This year the team is adding two new officers to help with the responsibilities. Junior forward Matt Krulikowski will operate as the Owls’ secretary and will handle team and financial records as well as make announcements on behalf of the team.
Sophomore defenseman Ryan Dumbach is the club’s treasurer, who will work with Hanrahan on team finances, handle fundraising and alert the other officers of funding needs.
“I think we are going to embrace the challenges,” Dumbach said. “It’s not going to be easy, but I think that we have such smart guys that we are ready to handle it.”
When Temple’s ice hockey club was in its early stages in the 1990s, it was student run, but the club received help from the university and Campus Recreation. By the mid-2000s the players started to get more involved with the scheduling and operations of the club.
As the program grew, the duties became too much for players.
“It was really from a financial standpoint that it was very difficult for 18- and 19-year-old kids to understand the complexities of and manage a budget of $100,000 a year,” Roberts said. “There was no time to do it thoughtfully and carefully and teach along the way.”
When Roberts began coaching in 2009, he assumed the responsibilities of the clubs operations, like setting the budget and ordering equipment. It wasn’t until near the end of Roberts’ coaching career he realized the position was too taxing for one person to do.

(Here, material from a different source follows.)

Learned estimates of DFT results for possibly hypothetical materials (not calculations).

Calculations on copper metavanadate (CuV2O6) in No. 34 with ML-r2SCAN+U yield an estimated E_gap of 1.77 eV.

“One of the things that other people had discussed was the fact that it is very difficult for a coach to focus on the operational side of the club and the X’s and O’s,” Roberts said. “One of the things we wanted to do in getting a new coach was to minimize the need for that person to handle the operational side.”
Roberts served in the role the last two years, but he met with Campus Recreation Sport Club Coordinator Peter Derstine this past spring about stepping away from the club.
“I think that was a critical component of the club,” Roberts said about the student-run structure. “That was one of the things I benefited from when I was a student was that development as students had the opportunity to run the organization and then learn from that environment. It is something we got away from over time and is something we want to get back to.”